• WORK TO COMPLETE
Answer these questions using the planning complaint text.
(a) What three qualities should planning conditions have?
(b) Within what period after installation should the noise report details be submitted?
(c) What did the Council apologize to Mr X for?

• SELECTED EXTRACT

+--

Planning law and guidance

  1. Councils should approve planning applications that accord with policies in the local development plan, unless other material planning considerations indicate they should not.
  2. Planning considerations include things like:
    • access to the highway;
    • protection of ecological and heritage assets; and
    • the impact on neighbouring amenity.
  3. Planning considerations do not include things like:
    • views over another’s land;
    • the impact of development on property value; and
    • private rights and interests in land.
  4. Councils may impose planning conditions to make development acceptable in planning terms. Conditions should be necessary, enforceable and reasonable in all other regards.
  5. Planning enforcement is discretionary and formal action should happen only when it would be a proportionate response to the breach. When deciding whether to enforce, councils should consider the likely impact of harm to the public and whether they might grant approval if they were to receive an application for the development or use.

What happened

  1. The business next to Mr X’s home had planning permission to install a new extraction unit. The extraction unit was not installed in accordance with the plans and the Council’s environmental protection officers (EPOs) considered this to be unacceptable, as it caused noise to nearby residents.
  2. The business applied to the Council to vary its plans for the extraction unit and this application was approved, subject to further conditions.
  3. One of the planning conditions required the applicant to submit a noise report and to ensure the development did not exceed certain noise levels. The details should be submitted within one month of installation and approved in writing by the Council.
  4. The applicant employed a contractor to carry out the work required by the condition, but there was some delay. The applicant eventually employed another contractor, who carried out works and provided details for the Council to consider or approve, but these arrived after the one-month deadline.
  5. The Council received complaints about noise from the unit. An EPO visited the site and recommended the Council’s planners should not discharge the planning condition, because noise levels in the planning condition were not met.
  6. The Council says, when the EPO made this recommendation, the officer had applied environmental protection criteria relating to statutory nuisance complaints, instead of the requirements and limits set out in the condition. The Council says that environmental protection officers have now accepted that the information provided demonstrates the requirements of the condition are satisfied.
  7. The Council’s planning manager says that there is technically a breach of the planning condition, because the condition details were not submitted for approval in time. However, the Council has decided not to take planning enforcement action because its EPO is now satisfied noise level requirements are satisfied. The Council says its EPOs are still considering their own powers and may take further action if they consider a noise nuisance exists.
  8. In its response to Mr X’s complaint, the Council agreed it had taken too long to update him on its progress and apologised for this.

My findings

  1. The planning enforcement process we expect is as follows. We expect councils to consider allegations and decide what, if any, investigation is necessary. If the council decides there is a breach of control, it must consider what harm is caused to the public before deciding how to react. Providing the council is aware of its powers and follows this process, it is free to make its own judgement on how or whether to act.
  2. Government guidance says councils should try and address breaches of planning control without taking formal action, as this is often the best way to reach a lasting and satisfactory remedy. Formal enforcement action should be only be taken if it would be a proportionate response, and councils are encouraged to resolve issues through negotiation and dialogue with developers.
  3. Providing they follow the correct decision-making process, councils are free to exercise their discretion on whether to take formal enforcement action as they see fit.

+--

• DATASET CONTENT
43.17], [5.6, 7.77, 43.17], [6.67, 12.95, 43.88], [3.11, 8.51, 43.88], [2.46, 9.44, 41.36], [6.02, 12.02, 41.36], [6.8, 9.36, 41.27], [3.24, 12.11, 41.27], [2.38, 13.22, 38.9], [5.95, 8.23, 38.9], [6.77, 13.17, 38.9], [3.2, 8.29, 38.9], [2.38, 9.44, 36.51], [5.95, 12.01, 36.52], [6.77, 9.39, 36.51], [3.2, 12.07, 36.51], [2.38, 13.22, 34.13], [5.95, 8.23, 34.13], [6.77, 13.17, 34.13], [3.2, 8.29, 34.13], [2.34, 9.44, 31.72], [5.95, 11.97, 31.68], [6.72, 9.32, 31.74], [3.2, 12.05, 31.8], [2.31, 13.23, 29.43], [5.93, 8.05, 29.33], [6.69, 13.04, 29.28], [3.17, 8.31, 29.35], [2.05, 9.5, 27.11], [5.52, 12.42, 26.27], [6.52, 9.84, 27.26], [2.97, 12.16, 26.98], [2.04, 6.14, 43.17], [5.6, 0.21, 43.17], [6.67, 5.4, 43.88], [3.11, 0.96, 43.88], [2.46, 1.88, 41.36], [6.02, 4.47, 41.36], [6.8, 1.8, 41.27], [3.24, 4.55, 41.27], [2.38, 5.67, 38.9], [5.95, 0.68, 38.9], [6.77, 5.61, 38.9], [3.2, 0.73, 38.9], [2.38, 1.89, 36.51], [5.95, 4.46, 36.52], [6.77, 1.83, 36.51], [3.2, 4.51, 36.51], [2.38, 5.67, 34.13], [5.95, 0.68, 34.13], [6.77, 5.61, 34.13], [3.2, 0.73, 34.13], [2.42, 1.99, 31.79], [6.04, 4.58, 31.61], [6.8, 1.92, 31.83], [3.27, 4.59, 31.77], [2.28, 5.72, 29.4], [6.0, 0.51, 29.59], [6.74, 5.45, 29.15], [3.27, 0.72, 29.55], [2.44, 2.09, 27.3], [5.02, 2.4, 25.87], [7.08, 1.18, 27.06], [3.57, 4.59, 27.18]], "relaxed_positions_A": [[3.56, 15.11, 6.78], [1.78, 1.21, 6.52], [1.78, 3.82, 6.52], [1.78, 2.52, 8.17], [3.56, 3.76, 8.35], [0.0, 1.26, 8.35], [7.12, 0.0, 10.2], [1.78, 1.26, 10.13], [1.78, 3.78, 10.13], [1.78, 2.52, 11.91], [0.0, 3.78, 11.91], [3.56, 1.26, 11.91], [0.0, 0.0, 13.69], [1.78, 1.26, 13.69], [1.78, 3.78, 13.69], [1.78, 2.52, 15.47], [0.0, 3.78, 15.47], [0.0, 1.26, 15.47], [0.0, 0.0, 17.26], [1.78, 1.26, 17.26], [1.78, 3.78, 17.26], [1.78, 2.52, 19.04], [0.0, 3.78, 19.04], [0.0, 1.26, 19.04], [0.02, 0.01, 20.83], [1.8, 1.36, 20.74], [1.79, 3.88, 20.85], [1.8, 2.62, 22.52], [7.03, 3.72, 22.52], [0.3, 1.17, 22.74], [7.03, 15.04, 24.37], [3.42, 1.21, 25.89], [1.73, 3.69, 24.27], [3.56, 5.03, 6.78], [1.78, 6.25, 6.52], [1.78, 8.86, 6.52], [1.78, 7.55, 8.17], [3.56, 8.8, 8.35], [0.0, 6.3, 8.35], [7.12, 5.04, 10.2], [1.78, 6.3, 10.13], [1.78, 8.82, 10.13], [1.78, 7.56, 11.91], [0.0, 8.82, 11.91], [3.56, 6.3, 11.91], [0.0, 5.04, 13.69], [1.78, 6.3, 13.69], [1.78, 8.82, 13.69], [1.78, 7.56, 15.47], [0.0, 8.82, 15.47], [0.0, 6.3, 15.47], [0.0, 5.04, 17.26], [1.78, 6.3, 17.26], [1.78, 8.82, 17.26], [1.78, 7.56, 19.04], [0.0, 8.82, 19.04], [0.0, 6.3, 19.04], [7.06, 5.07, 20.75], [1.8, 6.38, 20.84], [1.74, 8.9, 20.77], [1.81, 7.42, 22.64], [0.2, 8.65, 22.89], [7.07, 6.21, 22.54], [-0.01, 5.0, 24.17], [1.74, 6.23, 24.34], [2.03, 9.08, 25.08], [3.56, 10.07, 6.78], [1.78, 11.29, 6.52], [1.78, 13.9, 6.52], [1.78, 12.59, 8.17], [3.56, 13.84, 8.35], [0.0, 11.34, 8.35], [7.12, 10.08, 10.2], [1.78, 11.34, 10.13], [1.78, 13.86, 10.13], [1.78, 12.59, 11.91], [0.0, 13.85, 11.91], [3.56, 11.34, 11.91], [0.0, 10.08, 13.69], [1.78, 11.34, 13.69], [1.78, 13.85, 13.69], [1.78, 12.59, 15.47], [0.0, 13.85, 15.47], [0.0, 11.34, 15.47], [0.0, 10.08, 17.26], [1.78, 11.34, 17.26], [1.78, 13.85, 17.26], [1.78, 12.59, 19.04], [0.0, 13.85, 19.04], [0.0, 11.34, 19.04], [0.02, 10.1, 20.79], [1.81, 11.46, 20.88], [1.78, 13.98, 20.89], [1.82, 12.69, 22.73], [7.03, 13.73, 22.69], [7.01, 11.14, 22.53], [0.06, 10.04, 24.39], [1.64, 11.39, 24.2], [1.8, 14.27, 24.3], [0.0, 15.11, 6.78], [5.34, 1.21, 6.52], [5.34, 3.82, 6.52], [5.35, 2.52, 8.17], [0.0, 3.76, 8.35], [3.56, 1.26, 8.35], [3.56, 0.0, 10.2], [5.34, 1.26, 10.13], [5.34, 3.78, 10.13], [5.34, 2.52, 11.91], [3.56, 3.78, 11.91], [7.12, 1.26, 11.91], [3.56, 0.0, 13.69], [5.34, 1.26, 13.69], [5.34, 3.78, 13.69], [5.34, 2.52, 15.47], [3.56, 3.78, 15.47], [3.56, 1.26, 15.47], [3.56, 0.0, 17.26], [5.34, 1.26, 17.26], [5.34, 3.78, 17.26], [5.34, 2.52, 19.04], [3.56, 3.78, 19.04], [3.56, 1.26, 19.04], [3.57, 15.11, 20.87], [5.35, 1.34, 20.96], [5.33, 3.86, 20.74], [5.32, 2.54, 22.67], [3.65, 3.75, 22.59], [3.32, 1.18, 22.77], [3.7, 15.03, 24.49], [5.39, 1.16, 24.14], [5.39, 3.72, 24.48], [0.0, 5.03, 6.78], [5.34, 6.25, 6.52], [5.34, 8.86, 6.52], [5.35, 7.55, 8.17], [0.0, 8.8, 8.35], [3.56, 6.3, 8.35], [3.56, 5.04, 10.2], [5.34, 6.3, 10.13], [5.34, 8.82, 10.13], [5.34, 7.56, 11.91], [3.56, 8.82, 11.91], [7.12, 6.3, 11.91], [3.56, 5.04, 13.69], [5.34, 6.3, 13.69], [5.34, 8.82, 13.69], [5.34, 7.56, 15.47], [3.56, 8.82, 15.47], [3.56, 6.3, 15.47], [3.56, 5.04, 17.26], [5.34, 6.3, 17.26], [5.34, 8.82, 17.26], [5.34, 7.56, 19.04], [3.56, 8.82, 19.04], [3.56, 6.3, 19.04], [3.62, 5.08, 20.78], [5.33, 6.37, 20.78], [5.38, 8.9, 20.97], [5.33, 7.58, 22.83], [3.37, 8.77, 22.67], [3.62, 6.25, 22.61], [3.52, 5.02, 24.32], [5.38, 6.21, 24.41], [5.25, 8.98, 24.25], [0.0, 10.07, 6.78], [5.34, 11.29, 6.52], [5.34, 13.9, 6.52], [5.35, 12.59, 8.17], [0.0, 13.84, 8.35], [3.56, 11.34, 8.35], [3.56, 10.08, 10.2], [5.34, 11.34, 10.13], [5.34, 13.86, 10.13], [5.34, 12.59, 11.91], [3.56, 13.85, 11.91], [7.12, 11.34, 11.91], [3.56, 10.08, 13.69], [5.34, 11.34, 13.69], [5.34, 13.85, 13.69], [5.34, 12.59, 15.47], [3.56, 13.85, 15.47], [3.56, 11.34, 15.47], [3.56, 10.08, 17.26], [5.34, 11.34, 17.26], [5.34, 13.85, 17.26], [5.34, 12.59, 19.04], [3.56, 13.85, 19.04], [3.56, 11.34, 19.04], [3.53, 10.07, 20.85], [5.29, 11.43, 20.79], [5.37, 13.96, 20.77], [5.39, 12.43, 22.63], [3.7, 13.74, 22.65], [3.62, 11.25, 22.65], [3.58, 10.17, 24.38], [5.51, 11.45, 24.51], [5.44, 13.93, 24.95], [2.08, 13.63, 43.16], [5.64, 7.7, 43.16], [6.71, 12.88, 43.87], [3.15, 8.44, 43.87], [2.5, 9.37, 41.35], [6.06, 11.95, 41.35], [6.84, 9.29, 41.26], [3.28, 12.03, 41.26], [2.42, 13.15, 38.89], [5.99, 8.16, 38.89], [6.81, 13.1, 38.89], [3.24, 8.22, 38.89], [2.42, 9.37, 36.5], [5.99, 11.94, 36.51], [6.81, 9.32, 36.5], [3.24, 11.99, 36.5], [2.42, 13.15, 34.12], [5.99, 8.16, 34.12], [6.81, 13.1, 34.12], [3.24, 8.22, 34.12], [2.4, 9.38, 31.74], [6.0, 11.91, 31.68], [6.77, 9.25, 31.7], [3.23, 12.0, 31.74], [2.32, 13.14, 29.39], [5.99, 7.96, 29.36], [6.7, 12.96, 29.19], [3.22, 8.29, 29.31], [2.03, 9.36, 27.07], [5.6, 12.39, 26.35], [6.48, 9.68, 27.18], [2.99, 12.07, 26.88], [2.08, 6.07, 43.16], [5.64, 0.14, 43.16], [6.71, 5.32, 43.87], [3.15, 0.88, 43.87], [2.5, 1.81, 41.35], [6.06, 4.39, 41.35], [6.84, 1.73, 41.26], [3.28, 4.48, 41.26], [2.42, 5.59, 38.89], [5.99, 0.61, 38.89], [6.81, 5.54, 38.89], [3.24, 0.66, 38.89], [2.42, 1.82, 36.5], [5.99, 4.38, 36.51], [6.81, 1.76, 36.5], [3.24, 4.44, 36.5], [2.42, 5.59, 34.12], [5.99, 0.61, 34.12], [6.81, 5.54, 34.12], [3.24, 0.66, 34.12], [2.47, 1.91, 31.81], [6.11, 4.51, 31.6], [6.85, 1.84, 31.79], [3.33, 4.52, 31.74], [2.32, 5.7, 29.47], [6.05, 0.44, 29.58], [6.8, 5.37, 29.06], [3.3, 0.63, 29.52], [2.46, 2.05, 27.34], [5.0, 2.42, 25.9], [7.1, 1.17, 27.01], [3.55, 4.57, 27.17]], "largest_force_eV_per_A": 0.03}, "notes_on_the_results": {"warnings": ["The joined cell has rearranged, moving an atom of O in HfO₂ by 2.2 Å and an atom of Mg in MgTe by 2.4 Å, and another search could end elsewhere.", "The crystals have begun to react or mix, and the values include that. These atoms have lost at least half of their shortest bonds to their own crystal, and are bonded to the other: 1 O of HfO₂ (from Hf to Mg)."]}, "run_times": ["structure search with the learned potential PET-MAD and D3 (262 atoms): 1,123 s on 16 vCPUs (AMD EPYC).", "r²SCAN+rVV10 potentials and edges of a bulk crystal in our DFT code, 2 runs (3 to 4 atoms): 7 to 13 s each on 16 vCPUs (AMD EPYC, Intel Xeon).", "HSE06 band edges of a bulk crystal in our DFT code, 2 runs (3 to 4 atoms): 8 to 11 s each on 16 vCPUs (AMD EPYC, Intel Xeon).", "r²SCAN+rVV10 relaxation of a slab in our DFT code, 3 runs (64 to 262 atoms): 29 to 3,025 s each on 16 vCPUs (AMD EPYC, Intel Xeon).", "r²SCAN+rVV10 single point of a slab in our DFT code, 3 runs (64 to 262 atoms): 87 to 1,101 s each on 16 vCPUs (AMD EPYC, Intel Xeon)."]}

+--

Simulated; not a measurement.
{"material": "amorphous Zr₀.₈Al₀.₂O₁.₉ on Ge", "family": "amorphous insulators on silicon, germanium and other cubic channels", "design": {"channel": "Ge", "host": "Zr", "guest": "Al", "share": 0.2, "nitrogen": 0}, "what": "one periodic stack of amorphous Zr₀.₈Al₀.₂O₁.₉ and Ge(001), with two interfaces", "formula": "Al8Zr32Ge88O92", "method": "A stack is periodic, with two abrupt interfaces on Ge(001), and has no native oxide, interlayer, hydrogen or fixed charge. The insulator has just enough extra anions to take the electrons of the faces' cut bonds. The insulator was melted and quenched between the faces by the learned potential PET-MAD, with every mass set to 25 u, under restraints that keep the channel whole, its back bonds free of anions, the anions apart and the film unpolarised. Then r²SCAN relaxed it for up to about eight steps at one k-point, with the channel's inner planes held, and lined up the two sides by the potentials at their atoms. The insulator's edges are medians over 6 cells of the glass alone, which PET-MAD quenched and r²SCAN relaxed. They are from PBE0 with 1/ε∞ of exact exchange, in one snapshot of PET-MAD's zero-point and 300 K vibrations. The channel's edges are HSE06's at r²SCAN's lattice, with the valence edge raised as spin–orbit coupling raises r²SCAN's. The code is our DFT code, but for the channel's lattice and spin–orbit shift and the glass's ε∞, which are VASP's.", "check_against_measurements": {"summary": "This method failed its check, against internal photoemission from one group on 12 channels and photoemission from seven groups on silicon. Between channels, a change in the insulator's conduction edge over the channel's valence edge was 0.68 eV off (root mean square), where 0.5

+--

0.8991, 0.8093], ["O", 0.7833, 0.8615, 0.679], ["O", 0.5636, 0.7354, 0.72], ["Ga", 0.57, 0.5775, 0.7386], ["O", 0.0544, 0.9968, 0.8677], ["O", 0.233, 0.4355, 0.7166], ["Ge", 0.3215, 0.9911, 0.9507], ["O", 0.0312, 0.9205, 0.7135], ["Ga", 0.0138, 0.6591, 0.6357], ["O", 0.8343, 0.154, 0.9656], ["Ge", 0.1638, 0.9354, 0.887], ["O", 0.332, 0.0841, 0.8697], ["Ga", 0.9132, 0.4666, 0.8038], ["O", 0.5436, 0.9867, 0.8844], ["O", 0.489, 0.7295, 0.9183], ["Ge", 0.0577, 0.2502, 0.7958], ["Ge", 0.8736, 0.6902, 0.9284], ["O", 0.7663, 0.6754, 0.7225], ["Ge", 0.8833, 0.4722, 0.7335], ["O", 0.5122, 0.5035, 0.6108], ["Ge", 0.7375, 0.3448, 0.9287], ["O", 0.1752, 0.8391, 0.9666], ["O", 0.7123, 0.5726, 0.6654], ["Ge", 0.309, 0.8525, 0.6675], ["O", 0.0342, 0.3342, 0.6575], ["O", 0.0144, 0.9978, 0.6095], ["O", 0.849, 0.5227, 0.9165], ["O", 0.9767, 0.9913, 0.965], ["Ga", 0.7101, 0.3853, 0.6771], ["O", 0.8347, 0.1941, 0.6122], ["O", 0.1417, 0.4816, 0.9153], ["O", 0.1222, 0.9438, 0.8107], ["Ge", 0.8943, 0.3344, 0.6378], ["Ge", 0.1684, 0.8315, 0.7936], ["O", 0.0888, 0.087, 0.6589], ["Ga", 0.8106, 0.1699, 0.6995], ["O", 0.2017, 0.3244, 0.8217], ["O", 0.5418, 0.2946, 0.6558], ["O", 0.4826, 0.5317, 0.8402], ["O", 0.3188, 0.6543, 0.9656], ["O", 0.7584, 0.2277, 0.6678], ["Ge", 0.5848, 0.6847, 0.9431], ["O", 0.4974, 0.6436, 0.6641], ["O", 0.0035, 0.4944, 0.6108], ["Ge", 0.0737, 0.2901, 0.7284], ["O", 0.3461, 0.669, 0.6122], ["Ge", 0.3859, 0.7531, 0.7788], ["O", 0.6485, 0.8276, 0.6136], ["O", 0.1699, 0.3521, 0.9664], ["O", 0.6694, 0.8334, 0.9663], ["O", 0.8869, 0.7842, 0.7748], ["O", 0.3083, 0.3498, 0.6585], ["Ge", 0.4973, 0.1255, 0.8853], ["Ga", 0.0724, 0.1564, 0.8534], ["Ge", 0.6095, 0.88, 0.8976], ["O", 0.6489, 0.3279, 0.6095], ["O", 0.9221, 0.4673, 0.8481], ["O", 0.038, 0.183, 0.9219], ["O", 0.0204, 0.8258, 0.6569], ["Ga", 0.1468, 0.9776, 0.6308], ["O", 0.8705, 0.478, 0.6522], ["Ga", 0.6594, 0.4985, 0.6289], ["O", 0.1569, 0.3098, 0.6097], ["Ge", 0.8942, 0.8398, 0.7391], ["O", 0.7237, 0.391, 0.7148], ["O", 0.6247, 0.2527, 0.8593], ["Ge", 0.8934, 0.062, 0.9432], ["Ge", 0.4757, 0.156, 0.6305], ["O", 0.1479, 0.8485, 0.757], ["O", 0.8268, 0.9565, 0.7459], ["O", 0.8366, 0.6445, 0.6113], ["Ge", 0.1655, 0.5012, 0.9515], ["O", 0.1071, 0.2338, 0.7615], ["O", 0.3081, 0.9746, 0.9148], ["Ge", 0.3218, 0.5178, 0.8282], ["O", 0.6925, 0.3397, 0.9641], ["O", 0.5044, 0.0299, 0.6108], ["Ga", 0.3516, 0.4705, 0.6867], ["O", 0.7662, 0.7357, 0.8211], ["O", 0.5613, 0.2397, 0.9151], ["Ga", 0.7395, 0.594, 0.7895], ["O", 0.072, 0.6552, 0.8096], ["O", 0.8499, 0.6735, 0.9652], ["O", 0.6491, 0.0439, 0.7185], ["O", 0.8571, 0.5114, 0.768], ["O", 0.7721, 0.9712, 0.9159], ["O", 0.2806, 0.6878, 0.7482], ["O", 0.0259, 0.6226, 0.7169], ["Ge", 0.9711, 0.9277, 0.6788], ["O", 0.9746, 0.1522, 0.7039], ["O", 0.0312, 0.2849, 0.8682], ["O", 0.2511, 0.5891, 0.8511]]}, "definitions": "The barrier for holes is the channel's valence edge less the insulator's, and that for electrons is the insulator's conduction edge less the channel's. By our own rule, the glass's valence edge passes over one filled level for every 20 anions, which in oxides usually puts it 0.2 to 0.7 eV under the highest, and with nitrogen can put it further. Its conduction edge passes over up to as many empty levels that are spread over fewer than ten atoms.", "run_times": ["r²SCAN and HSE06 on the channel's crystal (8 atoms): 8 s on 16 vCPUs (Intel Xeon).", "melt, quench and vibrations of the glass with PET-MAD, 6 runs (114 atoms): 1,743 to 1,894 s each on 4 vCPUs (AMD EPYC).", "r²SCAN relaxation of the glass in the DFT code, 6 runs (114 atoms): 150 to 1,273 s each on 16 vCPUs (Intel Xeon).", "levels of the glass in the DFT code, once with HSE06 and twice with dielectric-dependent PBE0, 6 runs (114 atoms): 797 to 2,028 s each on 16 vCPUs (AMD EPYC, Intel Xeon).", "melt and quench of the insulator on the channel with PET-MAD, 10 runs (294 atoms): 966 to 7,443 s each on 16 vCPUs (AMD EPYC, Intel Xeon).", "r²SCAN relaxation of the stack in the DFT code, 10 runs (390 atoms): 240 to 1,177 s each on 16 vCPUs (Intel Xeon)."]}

+--

• SOLUTION FOR THIS PROBLEM
(a) They should be necessary, enforceable and reasonable in all other regards.
(b) Within one month of installation.
(c) For taking too long to update him on its progress.